### Passage for review:
________________________
Confidential is a high-growth, remote-first technology company building automation and AI infrastructure used by millions of businesses globally. The Events Team is responsible for a high-scale event streaming platform, and this role focuses on ensuring the reliability, scalability, and evolution of that system.
Responsibilities:
- Design, build, and maintain scalable event-driven systems using Kafka (MSK)
- Develop and manage AWS-based infrastructure (SQS, S3, Lambda, Aurora, Redis) with Terraform
- Improve resiliency, observability, and performance across distributed systems
- Build internal libraries and tooling to simplify event publishing and consumption for other teams
- Contribute to data governance and data hygiene practices
- Refactor and evolve systems as technologies and best practices advance
- Participate in on-call rotations to maintain uptime and reliability
- Collaborate through code reviews, technical discussions, and mentoring
Requirements:
- 5+ years of software development experience
- Strong proficiency in Python
- Hands-on experience with Kafka/MSK and event/streaming systems at scale (2+ years)
- Experience designing and supporting highly available cloud infrastructure (AWS preferred)
- Infrastructure-as-Code experience (Terraform or similar)
- Strong understanding of distributed systems, reliability, and observability
- Collaborative mindset and ability to work effectively in a remote environment
- Experience with Go
- SRE or production support experience
- Experience with cloud queue systems (SQS preferred)
- CI/CD pipeline experience (e.g., GitLab)
________________________
### Activity:
Use the job posting for the Events Team to answer these:
1. Which team is responsible for the high-scale event streaming platform?
2. With what tool is the AWS-based infrastructure to be developed and managed?
3. How many years of software development experience are required?

### Data segment:
________________________
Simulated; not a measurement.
{"formula": "Ac2Ni2Se", "space_group": "R-3m", "property": "magnetic ground state among collinear orders", "method": {"name": "r²SCAN+rVV10", "program": "dft", "known_error": "On metals of V to Ni other than oxides and halides in our tests, it told rightly whether a magnet has a net moment or is an antiferromagnet in 82 of 96, made strong magnets' net moments 14% too large on average, and gave moments to 13 of 22 that have no magnetic order."}, "notes": ["The moments are spins alone, and a site's is that within a sphere whose radius is about 0.4 of its atom's shortest bond.", "The values with spin–orbit coupling rest on a further run, with no atom moved and the spins started along c. All the others leave it out.", "Moments that are too large can reverse the polarisation's sign, as they do in iron.", "In our tests, without rVV10, r²SCAN made most magnetic metals' net moments too large, a few by over half. A weak moment can be several times too large, and even a large one may not be real."], "caution": "Some of these results are doubtful; see the notes after them.", "structure": {"cell": {"a": 4.18, "c": 24.891}, "sites": [["Ac", "6c", 0, 0, 0.4189], ["Ni", "6c", 0, 0, 0.1679], ["Se", "3a", 0, 0, 0]], "relaxed_in": "r²SCAN+rVV10", "starting_structure": "a guess, made by putting other elements into another crystal's structure, and relaxing or resizing it with learned potentials"}, "values": {"magnetic_order": "ferromagnetic", "kind_of_order_is_decided_in_this_method": false, "net_moment_μB_per_formula_unit": 0.34, "magnetisation_T": 0.032, "site_moments_μB": {"Ni": 0.25}, "spin_polarisation_at_fermi_level_percent": -38, "with_spin_orbit": {"sizes_of_spin_moments_μB": {"Ni": 0.28}, "net_spin_moment_μB_per_formula_unit": 0.41}, "without_it_on_the_same_k_points": {"sizes_of_spin_moments_μB": {"Ni": 0.27}, "net_spin_moment_μB_per_formula_unit": 0.39}, "list_of_orders": [{"order": "parallel spins", "energy_meV_per_magnetic_atom": 0}, {"order": "spins opposed in all of the Ni–Ni pairs at 8.34 Å", "energy_meV_per_magnetic_atom": 0.1}, {"order": "no moments", "energy_meV_per_magnetic_atom": 2.2}]}, "ground_state": {"method": "r²SCAN+rVV10", "program": "dft", "energy_above_hull_meV_per_atom": 0}, "notes_on_the_results": {"notes": ["By their coarse meshes of k-points, the list's energies can be several meV off.", "The polarisation is averaged over about 0.1 eV, and is negative since it favours the minority spin.", "The magnetic order is undecided, since the lowest states are too close to rank with confidence. One of them has opposed spins and no net moment, and the values are for another. DFT often gives a metal weak moments that the real one lacks, so this one's may not be real.", "No state is clearly lower than this one, of those found from ten collinear starts. The list's distances and energies, per Ni, are from rougher runs with fewer k-points, on the structure relaxed from parallel spins. With the two compared states relaxed and with the full k-points, the best other state lies 0.3 meV per Ni lower. That is so slight that parallel spins are shown by convention."]}}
________________________
### Solution to this problem:
1. The Events Team
2. Terraform
3. 5+ years